The thing to remember here is that a Bitcoin is valid if people think it is valid (i.e. is willing to accept it as payment). When you mine a block, you get coins, no matter where the block is in the blockchain (even if you fork it into a block-tree). However, these coins you just minted are only valuable to people who think they are valuable. Bitcoin has a general rule that one should consider the longest blockchain (or, more precisely, the highest difficulty blockchain) to be the best.
If you tried to fork the blockchain by mining your own block out of the middle of the chain, rather than the end, you would mine coins, but find it hard to actually spend them. Few people (if any) would be willing to accept your coins as payment because there is a much longer blockchain out there (the main block chain), so it is highly unlikely that your coins will be recognized as useful tender.

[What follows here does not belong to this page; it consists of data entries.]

# Learned estimates of DFT results for materials that may not exist

ML-DFT (r2SCAN) gives a dilute Ga solute in W (space group Im-3m) a heat of solution with respect to the pure elemental solute of 0.7 eV.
# Estimates from a network trained on simulations for possibly hypothetical materials (not first-principles results)

Crystal; Space group; Case; Method; Remark; Result
ThAuIn; F-43m; -; ML-r2SCAN; -; Frohlich coupling strength for holes 0.12
MgCdHg2Se4; P-1; Se vacancy, in the growth that favours it most; ML-r2SCAN+rVV10 with HSE06 band edges; further charges may be stable; E_f(q = 0, EF = E_VBM) 1.4 eV
HfZrAlAg2; Cmmm; -; ML-r2SCAN; -; smallest intraband plasma frequency 2.9 eV
BaReGe3Pd3Se4S8; P-1; -; ML-r2SCAN+rVV10; -; density ρ 5.2 g/cc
{"formula": "Rb3GeO", "sg": "P-1", "case": "(010) surface", "xc": "ML-r2SCAN meta-GGA", "γ_surf [J/m2]": 0.1}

A (001) slab of BiCuPtTe3 (P212121) (from the bulk band edges) was studied in ML-HSE06, where its E_vac − E_VBM equals 4.96 eV.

Estimates, from a fitted model

For each compound: ML-estimated formation enthalpy [eV/atom]; ML-estimated volume per atom [Å³]
W3PuO8: -2.47 12.14
UMgSe4: -1.24 24.4
PaKSe3: -1.56 30.2
PbPuRb2Cl8: -1.98 31.3
PaS2: -1.95 21.6
PuZn13: -0.19 15.76
Y2.93Th0.07Fe5O12: -2.60 11.89
H4S10SiU2: -0.87 21.3
O6Sn2Th: -2.71 13.49
Lu4AcBrO7: -3.71 15.76
HoU3Sb7: -0.72 26.3
PuB2O5: -3.00 11.30
MgH8UO8: -1.71 9.73
Sn3Cd3U2Ca6O21: -2.71 13.37
Sb4U [Imma]: -0.36 27.4
USi10O20: -3.16 13.47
RaSrGa4O8 [Imm2], at 300 K; ML-r²SCAN; median τph (heat carriers): 9.7 ps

Ti6NbAu2C5 (space group No. 2) by ML-r²SCAN => bulk over shear modulus 2.09
SmTl (space group Cmcm) by ML-r²SCAN => resistivity times mean free path along best axis 14.2 ×10⁻¹⁶ Ω m²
A fitted model's guesses for materials that may not exist (not first-principles results).

orthorhombic Lu3 O7 Ta1 [Pnma]
functional: ML-DFT (r2SCAN)
static dielectric constant: 28.1

monoclinic Ca2 Mg1 O6 Te1 [P2<sub>1</sub>/c]
functional: ML-DFT (r2SCAN)
static dielectric constant: 12.5

Cs3PaF8 [C2/c]
functional: ML-DFT (r2SCAN)
static dielectric constant: 7.9

monoclinic Mn1 Na2 Np1 Se4 [P2/m]
functional: ML-r2SCAN+rVV10
static dielectric constant: 15.6

trigonal S1 Se1 Zn2 [P3m1]
functional: ML-DFT (r2SCAN)
static dielectric constant: 9.0

tetragonal Ba3 O4 [P4<sub>2</sub>/n]
functional: ML-r2SCAN, with HSE06's ε∞
static dielectric constant: 25.3

monoclinic Ag1 Co1 Ni1 O4 [P2/c]
functional: ML-r2SCAN and HSE06
static dielectric constant: 10.6

CrSbS3 [Pnma]
functional: ML-r2SCAN+rVV10 and PBEsol+U
static dielectric constant: 30.0

BaAl2O3S [Imm2]
functional: ML-DFT (r2SCAN)
static dielectric constant: 10.7

Ca4SrO5 [I4/m]
functional: ML-DFT (r2SCAN)
static dielectric constant: 16.2

triclinic Mn4 O7 S1 [P1]
functional: ML-r2SCAN+U and HSE06
static dielectric constant: 8.9

trigonal Ni1 O6 Sn1 Zr1 [P312]
functional: ML-r2SCAN+U and PBEsol+U
static dielectric constant: 24.0

cubic Cl2 Hg3 S2 [I2<sub>1</sub>3]
functional: ML-r2SCAN and r2SCAN+rVV10
static dielectric constant: 14.7

monoclinic O3 S1 Se3 Te9 Zn16 [P2<sub>1</sub>]
functional: ML-r2SCANh
static dielectric constant: 10.6

triclinic O8 P2 Pb1 Th1 [P-1]
functional: ML-DFT (r2SCAN)
static dielectric constant: 20.5

CaCO3 [R-3c]
functional: ML-DFT (r2SCAN)
static dielectric constant: 8.4

W2OF8 [P2/c]
functional: ML-DFT (r2SCAN)
static dielectric constant: 6.18

triclinic C<sub>14</sub>H<sub>12</sub>CdN<sub>4</sub>O<sub>2</sub>S<sub>2</sub> [P-1]
functional: ML-r2SCAN and r2SCAN+rVV10
static dielectric constant: 4.57

ZnXe7I8F56 [C2/m]
functional: ML-r2SCAN and r2SCAN+rVV10
static dielectric constant: 6.8

PbInAlS4 [I-4]
functional: ML-r2SCAN+rVV10 and HSE06
static dielectric constant: 23.7

monoclinic Na4 Pb1 Si2 Te6 [C2]
functional: ML-r2SCAN+rVV10
static dielectric constant: 14.9

orthorhombic Ba1 O7 Sc4 [Pmn2<sub>1</sub>]
functional: ML-DFT (r2SCAN)
static dielectric constant: 20.0

monoclinic Ba4 O11 S1 Te4 [C2/c]
functional: ML-r2SCANh
static dielectric constant: 14.8

Y9Sc3Al16O42 [P21]
functional: ML-DFT (PBEsol)
static dielectric constant: 14.3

intermetallic CaEuGa<sub>2</sub>Au<sub>22</sub> [P2/m] by ML-DFT (r2SCAN) => plasmonic FOM (−Re ε/Im ε) at 633 nm 1.06
Ti2AlFe3Co6 [P4/mmm] by ML-DFT (r2SCAN) => plasmonic FOM (−Re ε/Im ε) at 633 nm 0.00
intermetallic ScRhZn<sub>11</sub> [C2/m] by ML-DFT (r2SCAN) => plasmonic FOM (−Re ε/Im ε) at 633 nm 0.34
Ba3Ag3In [Cmcm] by ML-DFT (r2SCAN) => plasmonic FOM (−Re ε/Im ε) at 633 nm 0.68
Hg<sub>6</sub>Te<sub>5</sub>Se [C2/m] by ML-r²SCAN+rVV10 => plasmonic FOM (−Re ε/Im ε) at 633 nm 0.01
intermetallic Pt<sub>5</sub>Au<sub>4</sub>Al<sub>4</sub> [I4/m] by ML-DFT (r2SCAN) => plasmonic FOM (−Re ε/Im ε) at 633 nm 0.42
CoCu<sub>4</sub>NiAgPd<sub>4</sub> [C2/m] by ML-DFT (r2SCAN) => plasmonic FOM (−Re ε/Im ε) at 633 nm 0.59
La3HfZr4 [P4/mmm] by ML-DFT (r2SCAN) => plasmonic FOM (−Re ε/Im ε) at 633 nm 0.43
MnSb<sub>3</sub> (manganese antimonide) [Pm-3m] by ML-DFT (r2SCAN) => plasmonic FOM (−Re ε/Im ε) at 633 nm 0.62
Ca2Rh3GaGe4 [P-4m2] by ML-DFT (r2SCAN) => plasmonic FOM (−Re ε/Im ε) at 633 nm 0.65
intermetallic Y<sub>2</sub>Mg<sub>3</sub>Ir<sub>2</sub>In [Cm] by ML-DFT (r2SCAN) => plasmonic FOM (−Re ε/Im ε) at 633 nm 0.17
intermetallic Zr<sub>5</sub>Pt<sub>2</sub>Rh<sub>5</sub> [C2/m] by ML-DFT (r2SCAN) => plasmonic FOM (−Re ε/Im ε) at 633 nm 0.01
Sr3La6Hf2Sc4Co9 [R3m] by ML-DFT (r2SCAN) => plasmonic FOM (−Re ε/Im ε) at 633 nm 0.05
Mn<sub>2</sub>Pd<sub>8</sub>Sb (manganese palladium antimonide) [C2/m] by ML-DFT (r2SCAN) => plasmonic FOM (−Re ε/Im ε) at 633 nm 0.22
Sc<sub>2</sub>Ni<sub>6</sub>N (scandium nickel nitride) [Fm-3m] by ML-DFT (r2SCAN) => plasmonic FOM (−Re ε/Im ε) at 633 nm 0.01
CaTi<sub>2</sub>C<sub>3</sub> (calcium titanium carbide) [Immm] by ML-DFT (r2SCAN) => plasmonic FOM (−Re ε/Im ε) at 633 nm 0.04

Added to this, the proof of work for bitcoin does not benefit in any way from partial work. If you are 99.9999999999% of the way to mining a block and someone announces a block before you get there, it is still in your best interest to start mining off of their block immediately, because there's 0 advantage to continuing to mine your old block, and plenty of disadvantages. In fact, you don't even know how close you are to mining a block, due to the randomness of the process.

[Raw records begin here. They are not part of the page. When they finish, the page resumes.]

LaV3O9(001) slab in P2_1/m, No. 11, from the bulk band edges by ML-r²SCAN -> VBM depth below vacuum 7.8 eV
Estimates, from a fitted model

# ML-estimated volume per atom [Å³]
C12H16Cl4N2O6Cu (P-1): 10.99
La2B5F21 (P4_12_12): 13.29
Er2Rh3Si0.98As0.02: 16.90
KAlC4O10: 14.11
Si6H5PdSO: 16.32
ErCuGe: 18.31
LaSbSF6: 16.46
CuC2H5IO4: 11.91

{"formula": "K2Zn3SnAs4", "sg": "Cm", "xc": "ML-r2SCAN+rVV10", "largest intraband plasma frequency [eV]": 0.6}
{"formula": "AlAu2Cu4", "sg": "Cmmm, orthorhombic", "xc": "ML-r²SCAN", "largest intraband plasma frequency [eV]": 6.9}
Estimates, from a fitted model

# ML-estimated microhardness [GPa]
Ce0.1Gd0.9 | 0.73
AlB2Co2 | 10
AgDyS3Sr (space group Pnma, no. 62) | 2.2
OV2 | 9
Zr0.39Nb0.61B2 | 22
HoPt3Si | 6.1
AlRb3Se3 | 0.8
ORe2 | 13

Approximate values from a learned model (not simulated directly):

Task: estimate the ML-r2SCAN result for tetragonal Sc2AuCu4Ga3 (P-4m2).
Answer: lowest plasmon 13.3 eV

Estimates, from a fitted model

compound | ML-estimated elastic constant C44 [GPa]
Ca2Ti7O16, 83
Sr(HO)2, 12.0
Na0.62Cs0.38Cl, 8.6
ScAsO4, 78
Li3YF6 (space group I4/mmm), 42.7
TmCo2B2Nb, 106
CaDyNi4, 53
Ti0.24V0.76, 38.4
Hf3Si3NiPt3, 105
Ni2.84Fe0.2Al0.88Ta0.08, 122
Zr0.6Hf0.4, 41.3
Hf0.95Ti0.05V2, 25.9
Al0.94Ge0.06, 33.9
Gd2MnAl4Ge2, 48.4
Al0.8Cr0.528Co6.32W0.352 (space group Pm-3m), 154
Mn2.43Fe0.423Cu0.047Ca0.12Al1.98Si3O12, 97
K3Na0.8Li0.2Cr2O8, 14.9
ErAsO4, 65
Ir0.9Re0.1, 266
Lu12Si2C11, 74
MnCu2O4, 53
Fe2.925Ca0.081Mg0.069Al1.9Si2.9Ge0.1O12, 93
MnSb2Br8, 7.3
Ta0.9Mo0.1C0.994, 209
LuSn3, 29.0
Rb2PtBr6, 8.4
BaKF3, 15.2
TaGeCo2, 114
Dy2Ti2Se7, 26.3
EuTi0.97Nb0.03O3, 109
TaPt, 139
RbPrO2, 27.5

# Predictions of a model fitted to DFT for known or invented materials (not first-principles results)

* CaSbAsO₆ (P312, trigonal): ML-r2SCAN (remark: without LO-TO splitting) ω_max(Γ) 709 cm^-1
* BaAcCS₄ (P2₁/c, monoclinic): ML-r2SCAN (remark: without LO-TO splitting) ω_max(Γ) 1031 cm^-1
* Cs₂MgCd₂Se₄ (C2/m, monoclinic): ML-r2SCAN+rVV10 (remark: without LO-TO splitting) ω_max(Γ) 262 cm^-1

(At least, this is true assuming all blocks are worth the same. If, for some reason, one individual transaction had some massive transaction fee on it (say, 1000BTC), and someone else just nabbed it, it might be worth trying to finish mining the block yourself and fight them for that block. You would, however, be fighting an uphill battle since they announced it first. But those are edge cases)

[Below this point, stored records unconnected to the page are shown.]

Estimates, from a fitted model

Columns: ML-estimated highest phonon frequency [cm⁻¹]; ML-estimated θ_D [K]; ML-estimated coefficient of thermal conductivity [W/(m K)]; ML-estimated volume per atom [Å³]
La2MnCo0.98Ni0.02O6Sr0.1: 640, 395, 2.7, 11.85
Sn2Ni2Y: 234, 269, 24, 19.08
MgV2HfO8: 963, 445, 3.5, 12.72
KBa2V0.04O6I0.96: 736, 316, 1.4, 16.18
Sr8Si40.69Ga5.31: 433, 422, 9, 19.61
Rh4Co6Zn2O17: 653, 440, 5.0, 10.10
Fe2NiS4: 378, 370, 3.9, 15.65
Ni2P2H12O13: 3474, 520, 2.2, 8.27
V5Ge3P (P6_3/mcm): 447, 482, 4.2, 13.78
AuIO: 559, 138, 1.3, 22.7
KCuSbO4: 769, 344, 3.3, 14.52
InFeTe3: 220, 165, 1.2, 28.8
PtK2F4 (P4/mmm): 516, 232, 1.4, 17.96
FeVSO7: 1305, 419, 3.1, 12.80
Zn4Ta2O9: 811, 390, 3.3, 11.49
PdYC: 864, 319, 12, 16.18
ErGe2Os2: 295, 261, 11, 17.34
W6Tl4Y6O27: 852, 329, 1.9, 13.73
VNaSF4 (P2_1/c): 732, 302, 1.3, 15.01
Al0.912Mg0.0427Ba0.0013Hf0.044N: 830, 838, 13, 10.78
SrGdGeH: 707, 274, 2.4, 22.6
PtBaS3: 383, 197, 1.8, 24.1
Cs2Hf0.98Ge0.02I6: 175, 104, 0.45, 43.5
As4O5 (P2_1/m): 796, 237, 3.0, 16.41
LiCe2In2Sb4: 252, 191, 1.2, 28.6
ScLiRbAsF10: 742, 279, 1.1, 14.61
FeNaC2: 1410, 409, 11, 13.44
NaSi2As0.8P1.2: 541, 341, 4.4, 21.7
ZrSnTe4 (Cmc21): 219, 172, 1.0, 31.0
B0.85Ga0.15As: 712, 575, 170, 14.87
V4TbHO12: 1434, 387, 2.6, 13.00
PrNbO4: 808, 391, 2.8, 13.57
Estimates, from a fitted model

For each compound: ML-estimated Debye temperature [K]; ML-estimated hardness [GPa]; ML-estimated melting point [K]; ML-estimated ΔH_f [eV/atom]; ML-estimated mean atomic volume [Å³]
Co8Se4Y3: 315, 4.8, 1517, -0.71, 16.0
Gd3In5: 194, 1.9, 1525, -0.62, 26
LaRbSn: 160, 1.4, 1296, -0.57, 40
Eu3O10Sn3: 472, 13, 2105, -2.73, 13.1
AsMgSe3: 211, 1.7, 902, -0.63, 24
Ca2IrO6Y: 457, 10, 2018, -2.66, 12.6
Na2MnSe2: 221, 1.0, 1157, -1.14, 25
Mg4W3Y2: 295, 3.3, 1436, 0.05, 21
Al0.468N0.56Ni2.872Cu0.1: 448, 4.8, 1465, -0.31, 10.6
Na0.3Rb0.7F: 266, 0.49, 984, -2.90, 19.4
Pd0.2Ru0.8: 472, 3.1, 2142, 0.04, 13.8
Al4SmTl: 297, 3.6, 1242, -0.31, 21
MoAl2Pt5: 298, 5.5, 1750, -0.74, 14.6
Fe2Ge3Yb2: 272, 5.3, 1362, -0.55, 17.6
MoSn2: 307, 3.7, 1492, -0.05, 20
As2BaFeMn: 269, 3.3, 1544, -0.73, 22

# Predictions of a model fitted to DFT (not first-principles results)

Formula; Space group; Theory; Modulus of elasticity in tension [GPa]
HgNbBC; Cmcm; ML-r²SCAN; 156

The (partly social, partly technical) rule is that the longest branch of the blockchain is the one that counts as the Bitcoin blockchain.
If your newly mined block is the highest-numbered valid block in existence, other miners will have an interest in mining on top of that, because that gives them a chance to reach an even higher number, and thus minimizes the risk that the next block they mine will end up being and abandoned branch.
If you and someone else mine a block with the same number before either of you hears of the other's discovery, there's no guarantee about which of them people will try to mine ahead from. (This is your incentive to keep yourself appraised of new blocks being discovered). But as soon as someone finds a block the builds upon either your block or the other guy's, that will now be the longest existing branch and everyone will flock towards that for their further work.
Most of the time mining block n+1 carries exactly the same reward as block n, so there's no reason not to be working from the best known chain head. Just around the time when the reward decreases, there may be some shuffling to get into the last higher-reward block, but as soon as there are a few of the last-higher-reward block number floating around, it becomes a better bet to mine for a higher number (and therefore better chance of staying in the chain).
The rule non-miners follow is that the longest chain wins. Miners need their blocks to be accepted by non-miners because it's non-miners (like exchanges and wallet providers) that decide which bitcoins have actual value.
A miner who mines after your block will have the longest chain if he finds a block. A miner who ignores your block has to mine a block just to tie the longest chain and then mine another block to have the longest chain. The odds of him being able to mine two blocks before anyone else finds a block after your block are very, very low unless he controls (or conspires with) a very high proportion of mining power.
So if he wants to get paid if he mines a block, he has a very strong incentive to mine after yours.
People work on the longest chain because they expect other people to work on the longer chain. If there was a general sentiment of "We should ignore Dave's blocks", then miners would indeed avoid a blockchain with your blocks in it, because they expect others to not validate any blocks they mine on that chain. Otherwise, they would be mining a block that they have no reason to expect would be accepted. And even if there were some anti-Dave conspiracy, this would be counterproductive because the value of bitcoin lies in its perception of security. Gaming the system would decrease the legitimacy of bitcoin and therefore make the bitcoins they just mined less valuable. If a consortium of 51% of the mining power were to take over bitcoin, why would anyone not in that consortium want to buy bitcoin?
As for the decreasing reward, that really only applies to one block per halving, and halving are rare; there's only been two so far.